**TASK ITEM:**
According to the notes on model input settings, what happens to a photon that interacts with the side boundary?

**EXERCISE PASSAGE:**
□ □ □ □ □

2) Use boundary light condition from a lookup table (1) 
   or let the model generate it from a direct or uniformly
   diffuse source (1). If data are read from file, skylight
   distribution must wavelength dependent.
   UNITS  = n/a
   FORMAT = I1
   LIMIT  = [0;1]
   
   a) Azimuth angle of specular light source (if using
      model's skylight distribution module)
      UNITS  = deg
      FORMAT = I8
      LIMIT  = [0,359]

   b) Zenith angle of specular light source. 0deg is the
      polward angle. (if using model's skylight 
	distribution module)
      UNITS  = deg
      FORMAT = I8
      LIMIT  = [0,90[

3) Number of water constituents (including water).
   The minimum value should be 1 to include water.
   UNITS  = n/a
   FORMAT = I8
   LIMIT  = [1,20]

4) Depth of bottom boundary. 
   UNITS  = meter
   FORMAT = F12.2
   LIMIT  = ]0,10000[

5) Width of side boundary (same for both X and Y). If
   a photon interacts with the side boundary, it is lost 
   from the system.
   UNITS  = meter
   FORMAT = F12.2
   LIMIT  = ]0,100000[

6) Number of layers in which apparent optical 
   properties are to be recorded. 
   UNITS  = n/a
   FORMAT = I8
   LIMIT  = [2,500]
   
   a) Specify the thickness of the recording layers. If the
      number of layers are to span the entire water column,
	set this value to -1.0 ( The actual depth of these
      recordings will then be calculated from the ratio 
      (depth)/(depth intervals))

□ □ □ □ □

**MATERIAL PROVIDED:**
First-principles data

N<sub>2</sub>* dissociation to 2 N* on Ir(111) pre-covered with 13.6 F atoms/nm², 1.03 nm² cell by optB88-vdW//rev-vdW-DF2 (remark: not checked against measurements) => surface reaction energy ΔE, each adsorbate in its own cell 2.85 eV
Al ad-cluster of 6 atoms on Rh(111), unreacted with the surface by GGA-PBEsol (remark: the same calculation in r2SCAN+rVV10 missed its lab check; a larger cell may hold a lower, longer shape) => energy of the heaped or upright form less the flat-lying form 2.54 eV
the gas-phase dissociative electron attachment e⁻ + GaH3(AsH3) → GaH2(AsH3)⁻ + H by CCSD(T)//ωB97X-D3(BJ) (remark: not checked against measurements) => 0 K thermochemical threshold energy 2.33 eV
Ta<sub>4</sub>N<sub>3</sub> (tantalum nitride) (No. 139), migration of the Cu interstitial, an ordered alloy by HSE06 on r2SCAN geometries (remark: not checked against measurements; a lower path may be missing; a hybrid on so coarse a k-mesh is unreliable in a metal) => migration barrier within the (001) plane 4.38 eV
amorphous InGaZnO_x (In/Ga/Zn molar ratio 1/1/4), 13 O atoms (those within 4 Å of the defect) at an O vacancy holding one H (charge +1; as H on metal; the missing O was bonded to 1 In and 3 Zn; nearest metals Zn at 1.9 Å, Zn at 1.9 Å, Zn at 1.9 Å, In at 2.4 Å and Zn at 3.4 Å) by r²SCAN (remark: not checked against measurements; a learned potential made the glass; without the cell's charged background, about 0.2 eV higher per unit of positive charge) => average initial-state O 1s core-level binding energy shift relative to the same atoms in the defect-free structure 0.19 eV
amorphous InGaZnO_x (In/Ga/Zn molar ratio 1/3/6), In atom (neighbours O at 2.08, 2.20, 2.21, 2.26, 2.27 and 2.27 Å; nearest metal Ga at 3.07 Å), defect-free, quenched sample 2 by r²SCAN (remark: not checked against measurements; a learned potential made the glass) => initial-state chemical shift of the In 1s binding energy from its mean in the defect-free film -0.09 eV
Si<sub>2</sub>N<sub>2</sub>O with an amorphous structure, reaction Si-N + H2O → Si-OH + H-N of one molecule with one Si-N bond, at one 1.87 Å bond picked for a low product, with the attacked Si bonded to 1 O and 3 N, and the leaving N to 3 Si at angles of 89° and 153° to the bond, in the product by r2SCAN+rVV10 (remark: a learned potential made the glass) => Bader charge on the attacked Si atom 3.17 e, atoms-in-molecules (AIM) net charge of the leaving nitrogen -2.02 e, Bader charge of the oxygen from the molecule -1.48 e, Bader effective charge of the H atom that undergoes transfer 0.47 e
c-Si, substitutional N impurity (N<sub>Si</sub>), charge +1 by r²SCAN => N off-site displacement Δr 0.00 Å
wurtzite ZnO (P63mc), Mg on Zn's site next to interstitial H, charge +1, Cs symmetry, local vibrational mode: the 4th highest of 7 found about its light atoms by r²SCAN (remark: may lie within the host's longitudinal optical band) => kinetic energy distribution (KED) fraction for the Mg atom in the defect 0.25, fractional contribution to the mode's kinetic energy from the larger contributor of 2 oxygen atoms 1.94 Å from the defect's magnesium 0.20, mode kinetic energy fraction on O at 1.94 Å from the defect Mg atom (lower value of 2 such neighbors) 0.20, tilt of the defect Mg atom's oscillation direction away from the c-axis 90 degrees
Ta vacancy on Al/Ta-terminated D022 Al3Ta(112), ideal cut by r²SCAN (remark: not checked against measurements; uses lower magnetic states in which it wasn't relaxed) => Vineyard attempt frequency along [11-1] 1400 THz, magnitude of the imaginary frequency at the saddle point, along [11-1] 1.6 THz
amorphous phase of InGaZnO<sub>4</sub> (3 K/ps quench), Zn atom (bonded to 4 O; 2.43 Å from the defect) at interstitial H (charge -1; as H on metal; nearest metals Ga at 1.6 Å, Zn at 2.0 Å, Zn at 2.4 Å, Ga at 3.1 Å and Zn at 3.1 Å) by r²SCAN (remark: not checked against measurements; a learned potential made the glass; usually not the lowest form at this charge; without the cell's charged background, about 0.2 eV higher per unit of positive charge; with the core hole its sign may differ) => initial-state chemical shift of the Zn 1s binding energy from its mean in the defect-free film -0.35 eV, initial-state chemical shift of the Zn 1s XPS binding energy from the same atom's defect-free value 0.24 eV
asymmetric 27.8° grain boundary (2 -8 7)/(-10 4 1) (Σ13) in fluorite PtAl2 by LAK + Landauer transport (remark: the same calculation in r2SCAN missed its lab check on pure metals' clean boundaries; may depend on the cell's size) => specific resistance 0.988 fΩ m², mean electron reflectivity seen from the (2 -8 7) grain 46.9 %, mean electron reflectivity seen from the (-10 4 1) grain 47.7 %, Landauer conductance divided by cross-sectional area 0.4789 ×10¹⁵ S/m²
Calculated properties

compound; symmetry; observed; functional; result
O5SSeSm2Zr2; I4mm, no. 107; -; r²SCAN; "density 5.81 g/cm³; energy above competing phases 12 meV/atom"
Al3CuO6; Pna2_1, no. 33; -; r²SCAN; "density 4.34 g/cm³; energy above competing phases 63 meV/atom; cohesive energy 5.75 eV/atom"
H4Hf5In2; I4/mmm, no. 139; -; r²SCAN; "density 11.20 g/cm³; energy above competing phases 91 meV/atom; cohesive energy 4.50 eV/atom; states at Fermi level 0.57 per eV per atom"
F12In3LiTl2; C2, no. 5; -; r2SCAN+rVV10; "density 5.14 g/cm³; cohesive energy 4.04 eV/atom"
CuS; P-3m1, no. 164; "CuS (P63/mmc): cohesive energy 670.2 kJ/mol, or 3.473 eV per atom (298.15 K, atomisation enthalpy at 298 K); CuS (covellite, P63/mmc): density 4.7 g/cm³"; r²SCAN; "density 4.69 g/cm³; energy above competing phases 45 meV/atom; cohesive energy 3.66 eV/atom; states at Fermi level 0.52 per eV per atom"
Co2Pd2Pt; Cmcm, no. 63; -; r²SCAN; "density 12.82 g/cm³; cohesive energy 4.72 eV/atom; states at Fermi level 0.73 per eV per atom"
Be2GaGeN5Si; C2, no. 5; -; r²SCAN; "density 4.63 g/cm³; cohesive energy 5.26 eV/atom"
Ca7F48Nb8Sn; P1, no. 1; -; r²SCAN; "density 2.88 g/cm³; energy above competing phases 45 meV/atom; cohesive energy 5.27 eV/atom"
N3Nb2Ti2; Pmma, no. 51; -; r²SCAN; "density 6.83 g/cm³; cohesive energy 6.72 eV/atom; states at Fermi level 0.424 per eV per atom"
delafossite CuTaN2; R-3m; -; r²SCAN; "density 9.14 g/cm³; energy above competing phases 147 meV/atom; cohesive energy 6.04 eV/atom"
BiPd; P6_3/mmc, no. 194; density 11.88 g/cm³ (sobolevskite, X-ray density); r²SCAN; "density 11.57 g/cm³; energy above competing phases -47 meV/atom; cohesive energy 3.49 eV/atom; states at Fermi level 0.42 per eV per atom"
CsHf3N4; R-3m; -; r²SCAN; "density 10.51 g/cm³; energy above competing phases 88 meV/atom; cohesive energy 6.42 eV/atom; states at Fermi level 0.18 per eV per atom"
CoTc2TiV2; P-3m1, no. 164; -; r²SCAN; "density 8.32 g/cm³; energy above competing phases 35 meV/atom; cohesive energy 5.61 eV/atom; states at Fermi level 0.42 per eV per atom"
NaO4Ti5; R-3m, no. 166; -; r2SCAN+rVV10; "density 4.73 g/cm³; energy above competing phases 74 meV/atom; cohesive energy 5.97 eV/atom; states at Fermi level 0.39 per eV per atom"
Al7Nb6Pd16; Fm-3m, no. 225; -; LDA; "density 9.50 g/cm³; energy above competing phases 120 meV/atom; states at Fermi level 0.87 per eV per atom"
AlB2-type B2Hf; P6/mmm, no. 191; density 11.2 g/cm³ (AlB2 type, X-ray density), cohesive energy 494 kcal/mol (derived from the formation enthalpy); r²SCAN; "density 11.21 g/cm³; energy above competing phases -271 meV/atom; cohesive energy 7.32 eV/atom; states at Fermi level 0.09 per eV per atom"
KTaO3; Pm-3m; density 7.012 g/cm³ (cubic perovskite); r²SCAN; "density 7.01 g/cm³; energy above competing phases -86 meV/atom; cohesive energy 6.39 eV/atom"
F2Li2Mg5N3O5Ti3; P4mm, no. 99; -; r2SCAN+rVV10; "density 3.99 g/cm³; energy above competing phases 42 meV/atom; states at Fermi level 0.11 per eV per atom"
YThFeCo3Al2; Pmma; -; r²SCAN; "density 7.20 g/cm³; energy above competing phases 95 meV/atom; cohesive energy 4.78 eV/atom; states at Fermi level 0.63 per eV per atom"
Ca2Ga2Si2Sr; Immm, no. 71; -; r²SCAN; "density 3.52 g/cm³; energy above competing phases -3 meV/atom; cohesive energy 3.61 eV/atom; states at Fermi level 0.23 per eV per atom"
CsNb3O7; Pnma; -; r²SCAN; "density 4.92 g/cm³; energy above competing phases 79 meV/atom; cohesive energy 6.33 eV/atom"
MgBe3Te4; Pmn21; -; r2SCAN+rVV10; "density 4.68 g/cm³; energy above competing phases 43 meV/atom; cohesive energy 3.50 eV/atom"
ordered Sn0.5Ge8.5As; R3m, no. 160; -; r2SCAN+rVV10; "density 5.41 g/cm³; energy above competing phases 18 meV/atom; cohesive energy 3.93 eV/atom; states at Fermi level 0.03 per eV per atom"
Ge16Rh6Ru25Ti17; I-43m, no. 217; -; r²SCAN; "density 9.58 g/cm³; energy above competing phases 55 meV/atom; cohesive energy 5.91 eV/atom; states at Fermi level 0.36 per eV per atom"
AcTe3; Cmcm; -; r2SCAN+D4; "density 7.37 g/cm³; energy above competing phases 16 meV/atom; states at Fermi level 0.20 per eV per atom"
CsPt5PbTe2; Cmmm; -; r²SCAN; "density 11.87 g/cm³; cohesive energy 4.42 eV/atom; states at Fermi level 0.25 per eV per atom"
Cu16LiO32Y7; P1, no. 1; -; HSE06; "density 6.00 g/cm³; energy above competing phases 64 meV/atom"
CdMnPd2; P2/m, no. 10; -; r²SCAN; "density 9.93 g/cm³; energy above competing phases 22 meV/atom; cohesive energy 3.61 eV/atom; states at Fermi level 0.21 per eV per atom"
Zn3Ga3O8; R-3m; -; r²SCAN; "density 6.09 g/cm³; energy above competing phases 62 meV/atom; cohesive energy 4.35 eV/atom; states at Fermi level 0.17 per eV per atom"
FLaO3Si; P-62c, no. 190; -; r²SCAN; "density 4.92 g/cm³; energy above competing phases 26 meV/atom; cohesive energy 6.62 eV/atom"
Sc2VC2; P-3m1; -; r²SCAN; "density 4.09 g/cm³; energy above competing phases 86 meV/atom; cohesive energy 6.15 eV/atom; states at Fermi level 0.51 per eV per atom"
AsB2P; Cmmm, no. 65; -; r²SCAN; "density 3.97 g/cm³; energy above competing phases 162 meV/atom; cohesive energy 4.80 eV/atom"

□ □ □ □ □

**SOLVED EXERCISE:**
It is lost from the system.